We wish all men to know that we are now and intend henceforth to be friends, and that each of us will to the best of his ability defend the other in life and limb and in worldly honour against all men. And if anyone shall presume to do either of us harm, I Henry will aid my lord Louis, king of the French, against all men to the best of my ability, and I Louis will aid Henry, king of the English, as my vassal and liegeman … we mutually agree that henceforth neither of us will make demands upon each other’s lands and possessions and rights as they now stand.
4

It was a triumph for Henry, although the ageing Louis was tired of dynastic conflict and was concentrating his efforts in handing over to his son, Philip Augustus, a realm at peace.

Henry now enjoyed the status of senior statesman of Europe. He acted as arbiter in dynastic and territorial disputes, such as that between the kings of Castile and Navarre (1177). In 1176 his youngest daughter, Joanna, was married to the king of Sicily, the last of a system of alliances that connected the Plantagenets to several of the royal and ducal houses of Europe. After the death of Louis VII in 1180 the rival factions at the court of the young Philip Augustus both looked to Henry for support.

In the years of peace, when his prestige was at its height, Henry concentrated on completing the overhaul of royal administration. In 1177 he ordered the sheriffs to carry out a survey of all lands held by the king’s tenants-in-chief (principal landholders). This placed on record the names of all such tenants and the services and payments they owed the crown. In 1178 the king reorganized his royal council (the
curia Regis
), the body of advisers drawn from the barons, senior ecclesiastics and courtiers who sat with the king, wherever he was, to make policy and to hear ‘plaints’ (appeals for royal justice brought by subjects). The political and judicial functions of the
curia
had for some time been diverging, but Henry formalized this tendency by directing that five members should remain at Westminster to hear all judicial cases. This was the origin of the Court of King’s Bench, the highest law court in the land. The Assize of Arms of 1181 ordered
every freeman to equip himself with weapons and military equipment appropriate to his station for the defence of the realm, but at the same time Henry encouraged the development of scutage, the commutation of payment in lieu of military service. By these means the king intended to have troops at his disposal when needed while at the same time demilitarizing the baronage and increasing royal revenue. One outcome of all these measures was the introduction of property tax, for military liability was measured by every subject’s annual landed income.

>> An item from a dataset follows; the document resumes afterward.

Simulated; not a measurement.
{"formula": "FeSb2S4", "space_group": "Pnma", "property": "relaxed structure and ground state", "method": {"name": "rev-vdW-DF2", "program": "VASP 6.6.1", "in_general": "The crystal is relaxed with density functional theory in VASP, a plane-wave PAW code, using rev-vdW-DF2, a nonlocal van der Waals functional, with spin. DFT starts from a learned potential's guess (PET-MAD or PET-OMat) where that lies near the starting structure, and from the starting structure too where the guess goes far. A few collinear magnetic orders are tried wherever a moment survives, and the relaxation keeps the starting symmetry unless such an order lowers it. All this is at 0 K, for perfectly ordered crystals, without zero-point energy, spin–orbit coupling or a Hubbard U. VASP gives the energies, forces and stresses, and our own optimiser moves the atoms and the cell, with the stress corrected for the finite cutoff."}, "structure": {"cell": {"a": 11.199, "b": 3.63, "c": 13.596}, "sites": [["Fe", "4c", 0.1688, 0.25, 0.1585], ["Sb", "4c", 0.0317, 0.25, 0.6102], ["Sb", "4c", 0.3508, 0.25, 0.4183], ["S", "4c", 0.0964, 0.25, 0.3091], ["S", "4c", 0.2156, 0.25, 0.7164], ["S", "4c", 0.2681, 0.25, 0.0133], ["S", "4c", 0.4391, 0.25, 0.5975]], "relaxed_in": "rev-vdW-DF2", "starting_structure": "a measured one from the Crystallography Open Database", "before_relaxation": {"space_group": "Pnma", "cell": {"a": 11.401, "b": 3.758, "c": 14.148}, "sites": [["Fe", "4c", 0.1834, 0.25, 0.1652], ["Sb", "4c", 0.0388, 0.25, 0.6145], ["Sb", "4c", 0.3554, 0.25, 0.4371], ["S", "4c", 0.078, 0.25, 0.3158], ["S", "4c", 0.1955, 0.25, 0.7298], ["S", "4c", 0.2764, 0.25, 0.0055], ["S", "4c", 0.4506, 0.25, 0.5954]]}}, "values": {"volume_Å3_per_atom": 19.74, "density_g_per_cm3": 5.14, "formation_energy_eV_per_atom": -0.308, "band_gap_eV": 0.17, "least_direct_gap_eV": 0.54, "magnetic_order": "none"}, "measured": ["Measured at an unlisted temperature: a = 11.401 Å, b = 3.758 Å and c = 14.148 Å (Lemoine et al., Acta Crystallographica C, 1991; COD 9011372). The relaxed volume is 8.8% smaller. In the measured cell, the relaxed fractional coordinates put every atom within 0.30 Å of its measured place. One Fe atom's 6 nearest S in the measured crystal lie at a mean of 2.53 Å, and in the relaxed one the same atoms lie at a mean of 2.31 Å. One Sb atom's 3 nearest S in the measured crystal lie at a mean of 2.48 Å, and in the relaxed one the same atoms lie at a mean of 2.55 Å. Either the calculation or the measurement may be at fault, since published coordinates are often much less sure than the cell."], "notes_on_the_results": {"notes": ["Relaxed FeSb₂S₄: space group Pnma, 28 atoms in the primitive cell, 19.74 Å³ per atom, 5.14 g/cm³", "Neighbours: Fe has 6 S at 2.20 to 2.36 Å [FeS₆ octahedron, angles 79 to 102°]. Sb1 has 5 S (1 at 2.52, 2 at 2.56 and 2 at 3.17 Å) [SbS₃ trigonal pyramid; 1 more S at 3.40 Å]. Sb2 has 6 S (3 at 2.59 to 2.63 and 3 at 2.98 to 3.21 Å) [2 more S at 3.37 Å]. S1 has 1 Fe at 2.20 Å and 3 Sb (2 at 2.56 and 1 at 3.21 Å). S2 has 2 Fe at 2.36 Å and 1 Sb at 2.52 Å. S3 has 1 Fe at 2.27 Å and 4 Sb (2 at 2.59 and 2 at 3.17 Å). S4 has 2 Fe at 2.33 Å (102° apart) and 3 Sb (1 at 2.63 and 2 at 2.98 Å). The shortest Sb–Sb distance is 3.58 Å, Fe–Fe 3.63 Å and Fe–Sb 3.71 Å.", "Formation energy: −0.308 eV per atom, from ferromagnetic bcc Fe (space group Im-3m), rhombohedral Sb (space group R-3m) and orthorhombic S₈ (space group Fddd).", "Magnetism: no moments.", "This is the lowest state found from 15 collinear starts. With each relaxed and with the full k-points, this state lies 305 meV per Fe below parallel spins.", "Band gap (rev-vdW-DF2): 0.17 eV, indirect, from Γ to a point near k = (0.39, 0.47, 0.06). The least direct gap is 0.54 eV, at a point near k = (0, 0.08, 0). Here k is in the reciprocal axes of the conventional cell."]}, "run_times": {"this_calculation": ["The learned potential PET-OMat, first guess at the structure, which DFT may not use (28 atoms): 8 s on 4 vCPUs (Intel Xeon).", "VASP, rev-vdW-DF2 single point, 20 runs: from 4.8 min (28 atoms, 8 k-points, spin-polarised, light settings) to 50 min (56 atoms, 24 k-points, spin-polarised, light settings) on 32 vCPUs, summing to 6.4 h.", "The learned potential PET-OMat, finite-difference Hessian to precondition DFT's relaxation, 9 runs: from 14 s to 25 s (both of those: 28 atoms) on 4 vCPUs, summing to 2.6 min.", "VASP, rev-vdW-DF2 relaxation, 8 runs: from 12 min (28 atoms, 20 k-points, 4 steps) to 7.8 h (56 atoms, 24 k-points, spin-polarised, 7 steps) on 32 vCPUs, summing to 22 h.", "VASP, rev-vdW-DF2 relaxation, unconverged (28 atoms, 40 k-points, spin-polarised, 26 steps): 9.7 h on 32 vCPUs (Intel Xeon).", "VASP, rev-vdW-DF2 single point with band energies (28 atoms, 40 k-points, bands at 148 k-points): 60 min on 32 vCPUs (Intel Xeon).", "Together these used 1261 vCPU-hours."]}}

One measure of the impact of Henry II’s administrative and legislative reforms is the quantity of paper they generated. From this time official records began to be kept more diligently. The regular visitation of the justices in
eyre
to arbitrate in local disputes encouraged all landholders to have transactions documented so that they could be produced in evidence. Important documents were written on parchment on vellum ‘rolls’, which could be conveniently and securely stored. Most important in recording the rights and responsibilities of the king and his subjects were the court rolls, which were produced for every tribunal, from the manorial court to King’s Bench. Of particular importance to the government were the Exchequer rolls. The Exchequer was the department of the king’s household that dealt with money. It handled the collection and administration of royal revenue and all judicial matters concerning finance. The details of its workings have been preserved in one of the most remarkable books of the period, the
Dialogus de Scaccario
(
Dialogue concerning the Exchequer
). Composed towards the end of
the reign by Richard Fitz Neal, treasurer to the Exchequer, it took the form of a discussion between a master and a disciple.